Austin Kiplinger, a journalist and philanthropist whose family name is synonymous with contributions to journalism and business/finance reporting, died Nov. 20 at age 97.
He joined SPJ – then Sigma Delta Chi – as a journalism student at Cornell University in 1936, remaining active since that time. At the time of his death he was the longest-serving active member known to SPJ still living.
His longevity in SPJ and journalism were preceded by his father, Willard, who founded the Ohio State University chapter of Sigma Delta Chi. Austin Kiplinger’s contributions to the field were recognized in 2009, at SPJ’s centennial-year convention in Indianapolis, when he was named a Fellow of the Society, the highest award given by SPJ for contributions to the profession.
A Washington Post obituary detailed Kiplinger’s work – and that of his family – in the journalism and business world:
Mr. Kiplinger was the son of a prominent journalist-entrepreneur and the father of two others. After an early career as a reporter and broadcast news commentator, he joined the family business and oversaw its steady expansion.
Kiplinger Washington Editors, founded in 1920 by his father, Willard M. Kiplinger, included business and economics forecasting publications that carried great influence. Many columnists, particularly those writing on finance, cited the company’s findings as authoritative.
The company, which Austin Kiplinger led for more than three decades as president or chairman, was valued at more than $100 million when he passed control to his sons, Todd and Knight Kiplinger, in about 2000. Mr. Kiplinger then served as board chairman for several years.
Under Mr. Kiplinger’s stewardship, the family’s cluster of publications was known for three things: surviving and prospering even after Time Inc. began Money magazine in 1972; steadfastly remaining a private company; and paying generous profit-sharing bonuses to employees each year.
SPJ national president Paul Fletcher and Sigma Delta Chi Foundation president Robert Leger issued a joint statement after his death, writing:
“For the past several years, the Kiplinger Foundation has donated $10,000 annually to the foundation of the Washington, D.C., SPJ chapter, supporting one of the most generous journalism scholarship programs in the nation, which awards up to $25,000 to students studying in Washington-area colleges and universities.

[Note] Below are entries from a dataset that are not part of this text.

{"compound": "ScTi3", "space_group": "Pmmn", "system": "(001) surface, 15.7 Å film", "method": "GGA-PBEsol", "surface energy σ [J m⁻²]": 1.72}
{"compound": "MgRuO₄ (001) surface", "space_group": "P2₁/c", "system": "10.0 Å slab", "method": "SevenNet-l3i5 (machine-learned potential)", "surface energy σ [J m⁻²]": 0.79}
{"compound": "CdAlSbSe", "space_group": "R3m", "system": "(11-20) surface, 10.8 Å film", "method": "r²SCAN", "surface energy σ [J m⁻²]": 0.48}
{"compound": "B2 CaPd (110) surface", "system": "9.8 Å slab", "method": "HISS", "remark": "doubtful: it includes the strain energy of another functional's geometry", "surface energy σ [J m⁻²]": 0.69}
{"compound": "HfTi2C3", "space_group": "I4/mmm", "system": "(100) surface, 9.4 Å film", "method": "r²SCAN+SOC", "remark": "doubtful: it includes the strain energy of another functional's geometry", "surface energy σ [J m⁻²]": 3.65}
{"compound": "Sc3Cu2Al", "space_group": "P4/mmm", "system": "(101) surface, 9.2 Å film", "method": "r²SCAN", "surface energy σ [J m⁻²]": 1.74}
{"compound": "Cd4SnS3Te2", "space_group": "R3m", "system": "(11-20) surface, 4.1 Å film", "method": "r²SCAN", "remark": "doubtful: the cells may differ in a second way, such as a distortion that only some of them made, so their differences needn't come from the stated change", "surface energy σ [J m⁻²]": 0.14}
{"compound": "NiAg₂Al₄ (100) surface", "space_group": "I4mm", "system": "7.1 Å slab", "method": "HSEsol", "remark": "doubtful: it includes the strain energy of another functional's geometry", "surface energy σ [J m⁻²]": 1.25}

Simulation summary

formula  system  method  remark  result
Si–C cleavage reaction Si(OH)₃–CH₃ + F⁻ + NH₄⁺ in water (cluster model of low-k OSG)  3 further explicit waters, etchant at 1 mol/L, its parts already together, associative path  ωB97M-V/SMD//B3LYP-D4  this method missed its lab check  overall free-energy barrier ΔG‡ (25 °C, largest climb from the reactants or any earlier minimum) 164.0 kJ mol⁻¹; log10 of the per-bond transition state theory rate in s⁻¹ at 25 °C with 1 M preformed etchant complex -15.9
Si(OH)F-Si bond cleavage on model Si(100) (edge of a Si10 cage, H caps, etchant: F⁻, solvent: water)  3 further explicit waters, etchant at 1 mol/L, associative path  ωB97M-V/SMD//B3LYP-D4  this method missed its lab check  overall free-energy barrier ΔG‡ (25 °C, largest climb from the reactants or any earlier minimum) 20.4 kJ mol⁻¹; log10 of the per-bond transition state theory rate in s⁻¹ at 25 °C in 1 M etchant 9.2; log10 k_Eyring (second order, per bond, k in L mol⁻¹ s⁻¹, dilute limit, 25 °C) 9.3
the aqueous cleavage of the Si-H bond of Si(GeH3)2(OH)-H (a cluster model of SiGe) by water  3 further explicit waters, in pure water, associative path  r2SCAN-D4/SMD//B3LYP-D4  this method missed its lab check  overall free-energy barrier ΔG‡ (25 °C, largest climb from the reactants or any earlier minimum) 81.9 kJ mol⁻¹; log₁₀(k_TST/s⁻¹) per bond (pure H₂O, 25 °C) -1.6
HF-assisted hydrolysis of the Si–Si bond in the silicon cluster model Si(SiH₃)F₂-SiH₃ in aqueous solution  3 further explicit waters, etchant at 1 mol/L, an alternative to the lowest path found, associative path  DLPNO-CCSD(T)/CBS//B3LYP-D4 plus ωB97M-V/SMD solvation  this method missed its lab check  overall free-energy barrier ΔG‡ (25 °C, largest climb from the reactants or any earlier minimum) 115.4 kJ mol⁻¹
Si-Si bond oxidation by peracetic acid in water (Si cluster model SiH₂(OH)-SiH(SiH₃)₂)  3 further explicit waters, etchant at 1 mol/L, an alternative to the lowest path found, multistep oxidation  ωB97M-V/C-PCM//B3LYP-D4  this method missed its lab check  overall free-energy barrier ΔG‡ (25 °C, largest climb from the reactants or any earlier minimum) 92.4 kJ mol⁻¹
the aqueous cleavage of the Si-N bond of Si(OH)2F-NHSiH3 (a cluster model of silicon nitride) by HF2⁻  3 further explicit waters, etchant at 1 mol/L, associative path  ωB97M-V/C-PCM//B3LYP-D4  this method missed its lab check; ωB97M-V's Si-N barriers are far below those from measured etch rates  overall free-energy barrier ΔG‡ (25 °C, largest climb from the reactants or any earlier minimum) 37.3 kJ mol⁻¹; log10 of the per-bond transition state theory rate in s⁻¹ at 25 °C in 1 M etchant 6.3

Formula; Symmetry; Functional; Remark; Result
Sr2CuSi2O7; P-421m; MACE-MPA-0 (machine-learned potential); -; "G_Hill 36.29 GPa; polycrystalline Young's modulus (Hill) 95.43 GPa; c11 136.2 GPa; c12 70.26 GPa; c13 56.34 GPa; c33 134.9 GPa"
Ti₄SiCN; Cmc2₁, no. 36; PET-OMAD-S (machine-learned potential); -; "G_Hill 109.9 GPa; polycrystalline Young's modulus (Hill) 274.3 GPa; highest Gamma-point phonon wavenumber of the calculated cell 634.7 cm^-1; mixing enthalpy with respect to Cmcm Ti₄SiN₂ and Cmcm Ti₄SiC₂ -12.64 meV per atom; Poisson's ratio (Voigt–Reuss–Hill average) 0.248; polycrystalline longitudinal sound velocity 8.257 km s⁻¹"
Ga2Al5N7; Imm2; DFT (PBEsol); -; "G_Hill 114.4 GPa; polycrystalline Young's modulus (Hill) 287.5 GPa; Poisson's ratio (Voigt–Reuss–Hill average) 0.257; empirical-model Hv 17.27 GPa"
ordered Ge₂Sn₂.₅Si₀.₅C₃; Cm, no. 8; PET-MAD-S 1.6 (machine-learned potential); -; "G_Hill 67.34 GPa; polycrystalline Young's modulus (Hill) 168.1 GPa; highest Gamma-point phonon wavenumber of the calculated cell 845.0 cm^-1; mixing enthalpy with respect to Pm Ge₂Si₃C₃ and Pm Ge₂Sn₃C₃ 15.57 meV per atom; Poisson's ratio (Voigt–Reuss–Hill average) 0.248; polycrystalline longitudinal sound velocity 5.737 km s⁻¹"
CaPd₄Ge₂; P4₂/mnm, no. 136; PET-OMat-S (machine-learned potential); -; "G_Hill 35.54 GPa; polycrystalline Young's modulus (Hill) 96.62 GPa; c11 142.1 GPa; c12 91.44 GPa; c13 103.7 GPa; c33 152.9 GPa"
M'-LuTaO₄; -; MACE-MPA-0 (machine-learned potential); doubtful: this method may have relaxed the cell to another structure than the given one; "G_Hill 58.47 GPa; polycrystalline Young's modulus (Hill) 153.3 GPa"
TiAgAl₂; I4̄m2, no. 119; MACE-MPA-0 (machine-learned potential); -; "G_Hill 47.76 GPa; polycrystalline Young's modulus (Hill) 125.0 GPa; c11 153.5 GPa; c12 113.5 GPa; c13 75.99 GPa; c33 149.2 GPa"
K₄Zn₂PbSn; Amm2, no. 38; DFT (PBEsol); -; "G_Hill 8.15 GPa; polycrystalline Young's modulus (Hill) 20.71 GPa; Poisson's ratio (Voigt–Reuss–Hill average) 0.270; polycrystalline longitudinal sound velocity 2.662 km s⁻¹; speed of sound (shear waves, polycrystal) 1.494 km s⁻¹; θD from the mean sound velocity 151.6 K"
ilmenite-type MgTiO₃; -; PET-MAD-S 1.6+D3(BJ) (machine-learned potential); -; "G_Hill 94.48 GPa; polycrystalline Young's modulus (Hill) 239.9 GPa; c11 329.5 GPa; c12 137.1 GPa; c13 89.46 GPa; c33 283.7 GPa"
Y₈Cu₃Au₃Zn₂; I4/mmm, no. 139; MACE-MPA-0 (machine-learned potential); -; "G_Hill 33.69 GPa; polycrystalline Young's modulus (Hill) 87.30 GPa; highest Gamma-point phonon wavenumber of the calculated cell 145.1 cm^-1; mixing enthalpy with respect to P4/mmm Y₄Au₃Zn and P4/mmm Y₄Cu₃Zn 3.453 meV per atom; Poisson's ratio (Voigt–Reuss–Hill average) 0.296; polycrystalline longitudinal sound velocity 3.949 km s⁻¹"
Ag₃VTe₄; P4̄3m, no. 215; DFT (PBEsol); -; "G_Hill 8.63 GPa; polycrystalline Young's modulus (Hill) 22.83 GPa; c11 38.30 GPa; c12 13.21 GPa"
CaZn₂Sn₂; Fmmm, no. 69; MACE-MPA-0 (machine-learned potential); -; "G_Hill 14.52 GPa; polycrystalline Young's modulus (Hill) 39.66 GPa; c11 56.13 GPa; c12 44.17 GPa; c13 41.47 GPa; c33 81.55 GPa"
SrRhO₆I; P312, no. 149; MACE-MPA-0 (machine-learned potential); -; "G_Hill 36.07 GPa; polycrystalline Young's modulus (Hill) 93.83 GPa; c11 159.2 GPa; c12 67.90 GPa; c13 41.66 GPa; c33 107.7 GPa"
CaAg₂SnS₄; I4̄2m, no. 121; MACE-MPA-0+D3(BJ) (machine-learned potential); doubtful: it relaxed to a cell whose proportions differ from the given one's by over 8%; "G_Hill 7.53 GPa; polycrystalline Young's modulus (Hill) 21.30 GPa; c11 74.17 GPa; c12 60.75 GPa; c13 45.14 GPa; c33 35.57 GPa"
BiAlB₂O₆; C2, no. 5; DFT (PBEsol); -; "G_Hill 17.68 GPa; polycrystalline Young's modulus (Hill) 44.42 GPa; highest Gamma-point phonon wavenumber of the calculated cell 1436 cm^-1; Poisson's ratio (Voigt–Reuss–Hill average) 0.256; polycrystalline longitudinal sound velocity 3.597 km s⁻¹; speed of sound (shear waves, polycrystal) 2.060 km s⁻¹"
Mo₂WPt₆Cu₃; Cmmm, no. 65; EAM (force field); -; "G_Hill 46.19 GPa; polycrystalline Young's modulus (Hill) 128.4 GPa; highest Gamma-point phonon wavenumber of the calculated cell 205.1 cm^-1; mixing enthalpy with respect to P4/mmm WPt₂Cu and P4/mmm MoPt₂Cu -0.140 meV per atom; Poisson's ratio (Voigt–Reuss–Hill average) 0.390; polycrystalline longitudinal sound velocity 3.928 km s⁻¹"
Hf₂TaIr₅; Pbam, no. 55; SevenNet-0 (machine-learned potential); -; "G_Hill 29.12 GPa; polycrystalline Young's modulus (Hill) 84.22 GPa; highest Gamma-point phonon wavenumber of the calculated cell 148.6 cm^-1; mixing enthalpy with respect to Pbam Hf₃Ir₅ and Pbam Ta₃Ir₅ -7.958 meV per atom; Poisson's ratio (Voigt–Reuss–Hill average) 0.446; polycrystalline longitudinal sound velocity 3.956 km s⁻¹"
RuFeIrSi; F4̄3m, no. 216; PET-OMat-S (machine-learned potential); -; "G_Hill 88.17 GPa; polycrystalline Young's modulus (Hill) 236.3 GPa; c11 358.4 GPa; c12 190.0 GPa; c44 90.92 GPa; Poisson's ratio (Voigt–Reuss–Hill average) 0.340"
ordered TiAuAl₀.₅In₀.₅; Amm2, no. 38; r2SCAN meta-GGA; -; "G_Hill 53.02 GPa; polycrystalline Young's modulus (Hill) 140.6 GPa; mixing enthalpy with respect to P63/mmc TiAuAl and P63/mmc TiAuIn 25.15 meV per atom; Poisson's ratio (Voigt–Reuss–Hill average) 0.326; polycrystalline longitudinal sound velocity 4.517 km s⁻¹; speed of sound (shear waves, polycrystal) 2.295 km s⁻¹"
Ca₂Fe₂Ge₂N; C2/m, no. 12; SevenNet-l3i5 (machine-learned potential); -; "G_Hill 36.12 GPa; polycrystalline Young's modulus (Hill) 94.07 GPa; Poisson's ratio (Voigt–Reuss–Hill average) 0.302; polycrystalline longitudinal sound velocity 5.053 km s⁻¹; speed of sound (shear waves, polycrystal) 2.691 km s⁻¹; θD from the mean sound velocity 350.2 K"
Fe2Co4Ni3Pd; P1; PET-OMat-S (machine-learned potential); -; "G_Hill 73.35 GPa; polycrystalline Young's modulus (Hill) 191.6 GPa; highest Gamma-point phonon wavenumber of the calculated cell 280.1 cm^-1; mixing enthalpy with respect to C2/m FeCo₂Ni₂ and C2/m FeCo₂Pd₂ 10.85 meV per atom; Poisson's ratio (Voigt–Reuss–Hill average) 0.306; polycrystalline longitudinal sound velocity 5.372 km s⁻¹"
ordered CuZn₀.₅Cd₀.₅GaS₃; P1, no. 1; HSE06 hybrid DFT; -; "G_Hill 31.53 GPa; polycrystalline Young's modulus (Hill) 82.53 GPa; mixing enthalpy with respect to Cm CuCdGaS₃ and Cm CuZnGaS₃ -1.614 meV per atom; Poisson's ratio (Voigt–Reuss–Hill average) 0.309; polycrystalline longitudinal sound velocity 5.106 km s⁻¹; speed of sound (shear waves, polycrystal) 2.685 km s⁻¹"
Cs₂RbTcO₄; I4̄2m, no. 121; SG4; -; "G_Hill 8.76 GPa; polycrystalline Young's modulus (Hill) 23.46 GPa; c11 53.01 GPa; c12 19.61 GPa; c13 21.12 GPa; c33 20.98 GPa"
Cs₄MgAs₂; R3̄m, no. 166; r2SCAN meta-GGA; -; "G_Hill 4.75 GPa; polycrystalline Young's modulus (Hill) 12.59 GPa; c11 20.14 GPa; c12 8.44 GPa; c13 6.04 GPa; c33 26.35 GPa"
ordered In₀.₈₇₅Ga₀.₁₂₅Se₀.₆₂₅S₀.₃₇₅; P3m1, no. 156; PET-OMAD-S+D3(BJ) (machine-learned potential); -; "G_Hill 17.26 GPa; polycrystalline Young's modulus (Hill) 44.81 GPa; c11 74.49 GPa; c12 29.17 GPa; c13 18.92 GPa; c33 56.09 GPa"
WPd₄Au; Pmmm, no. 47; EAM (force field); -; "G_Hill 32.07 GPa; polycrystalline Young's modulus (Hill) 90.82 GPa; Poisson's ratio (Voigt–Reuss–Hill average) 0.416; polycrystalline longitudinal sound velocity 3.969 km s⁻¹; speed of sound (shear waves, polycrystal) 1.505 km s⁻¹; θD from the mean sound velocity 202.7 K"
Au3Cu2Zn3; P-62m; PET-OMat-S (machine-learned potential); -; "G_Hill 34.13 GPa; polycrystalline Young's modulus (Hill) 92.84 GPa; c11 146.7 GPa; c12 74.32 GPa; c13 100.5 GPa; c33 162.3 GPa"
ordered Cu₂GeSTe₀.₅Se₁.₅; P1, no. 1; PET-OMat-S (machine-learned potential); -; "G_Hill 23.72 GPa; polycrystalline Young's modulus (Hill) 62.96 GPa; highest Gamma-point phonon wavenumber of the calculated cell 275.2 cm^-1; mixing enthalpy with respect to Imm2 Cu₂GeSSe₂ and Imm2 Cu₂GeSTe₂ 6.905 meV per atom; Poisson's ratio (Voigt–Reuss–Hill average) 0.327; polycrystalline longitudinal sound velocity 4.202 km s⁻¹"
CsNaCd2Sb2; P-3m1; MACE-MPA-0 (machine-learned potential); -; "G_Hill 12.20 GPa; polycrystalline Young's modulus (Hill) 31.24 GPa; c11 49.20 GPa; c12 18.72 GPa; c13 14.65 GPa; c33 28.14 GPa"
Rh4Cu2Ag3; Immm; PET-OMAD-S (machine-learned potential); -; "G_Hill 56.46 GPa; polycrystalline Young's modulus (Hill) 153.2 GPa; highest Gamma-point phonon wavenumber of the calculated cell 216.0 cm^-1; mixing enthalpy with respect to I4/mmm Rh₄Cu₅ and I4/mmm Rh₄Ag₅ 36.12 meV per atom; Poisson's ratio (Voigt–Reuss–Hill average) 0.357; polycrystalline longitudinal sound velocity 4.741 km s⁻¹"
La₄PtNi₂Pd; Pmm2, no. 25; PET-OMat-S (machine-learned potential); -; "G_Hill 12.49 GPa; polycrystalline Young's modulus (Hill) 35.17 GPa; highest Gamma-point phonon wavenumber of the calculated cell 120.7 cm^-1; mixing enthalpy with respect to Pmm2 La₄PtPd₃ and Pmm2 La₄PtNi₃ 8.059 meV per atom; Poisson's ratio (Voigt–Reuss–Hill average) 0.408; polycrystalline longitudinal sound velocity 3.117 km s⁻¹"
Au4Ag3Sn2; C2/m; MACE-MPA-0 (machine-learned potential); -; "G_Hill 8.18 GPa; polycrystalline Young's modulus (Hill) 23.74 GPa; Poisson's ratio (Voigt–Reuss–Hill average) 0.452; polycrystalline longitudinal sound velocity 2.687 km s⁻¹; speed of sound (shear waves, polycrystal) 0.798 km s⁻¹; θD from the mean sound velocity 100.8 K"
* ZrSiO4 (space group I41/amd): DD-RSH-CAM with spin-orbit coupling calculated E_gap 8.04 eV [measured: band gap = 6.5 eV (body-centred tetragonal, approximate experimental value)]
* MgGa3GeN5 (space group C2221): r²SCAN calculated E_gap 2.47 eV
* Be₂Ga₃BO₈ (space group R3): r²SCAN calculated E_gap 4.32 eV
* SrCuB₃As (space group I4/mmm): r²SCAN calculated E_gap 0.00 eV
* YScO₄H₂ (space group R-3m): an optimally tuned hybrid with spin-orbit coupling calculated E_gap 6.86 eV
* SiSF₈ (space group R3m): HSE calculated E_gap 7.13 eV
* Hf₂Nb₇V₂Tc (space group P4/mmm): r²SCAN calculated E_gap 0.00 eV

Friends and colleagues describe him as an optimist, a good listener and a thoughtful giver of advice. He’s described by many as an ethical journalist, compassionate and kind man, and someone who stayed grounded through much business and financial success. Kip will be deeply missed by all who had the pleasure of knowing him. His absence will surely be felt at SPJ and SDX.”
A well-known member of the Washington D.C. social and philanthropy scene, Kiplinger “invited three former presidents to a bash at the Capital Hilton hotel. Jimmy Carter and Gerald R. Ford attended. Richard M. Nixon did not. Regardless, Mr. Kiplinger gave $100,000 gifts that evening to each of the three presidential libraries,” according to the Washington Post’s obituary.
Kiplinger was active with SPJ’s Washington D.C. chapter and a member of the chapter hall of fame, along with his father. He helped mark the chapter’s 75th anniversary in 2011 – the same year he himself marked 75 years as an SPJ member.
Speaking at that anniversary celebration, Kiplinger said, “As far as longevity is concerned, I’d like to quote our good friend and our wonderful, esteemed colleague Dick Straut,” noting something Straut said after receiving an award about advice to younger journalists. “Just hang in there,” Kiplinger recalled Straut saying, “and sooner or later someone will mistake longevity for merit.”
He went on to address the dynamic changes in the journalism and information technology industry over his career, and how journalists should respond to a changing, digitally focused industry.
“We respond by doing the job that we do,” he said. “And we’ve done it now for many centuries. It consists of producing the content. That is going to be essential regardless of how it’s delivered.”
Kiplinger noted that in an age of much change and many voices online, sorting out reliable information for the public is hard, and it’s important for journalists’ voices to stand out.
“Eventually, the more important thing is how the public, whether we call them readers or viewers or listeners or whatever they are, they’re going to have to figure out some sort of common sense way of separating the wheat from the chaff.”
Closing his remarks to his fellow journalists and SPJ members, Kiplinger ended on a positive tone.
“Congratulations on your picking the best profession in the world.”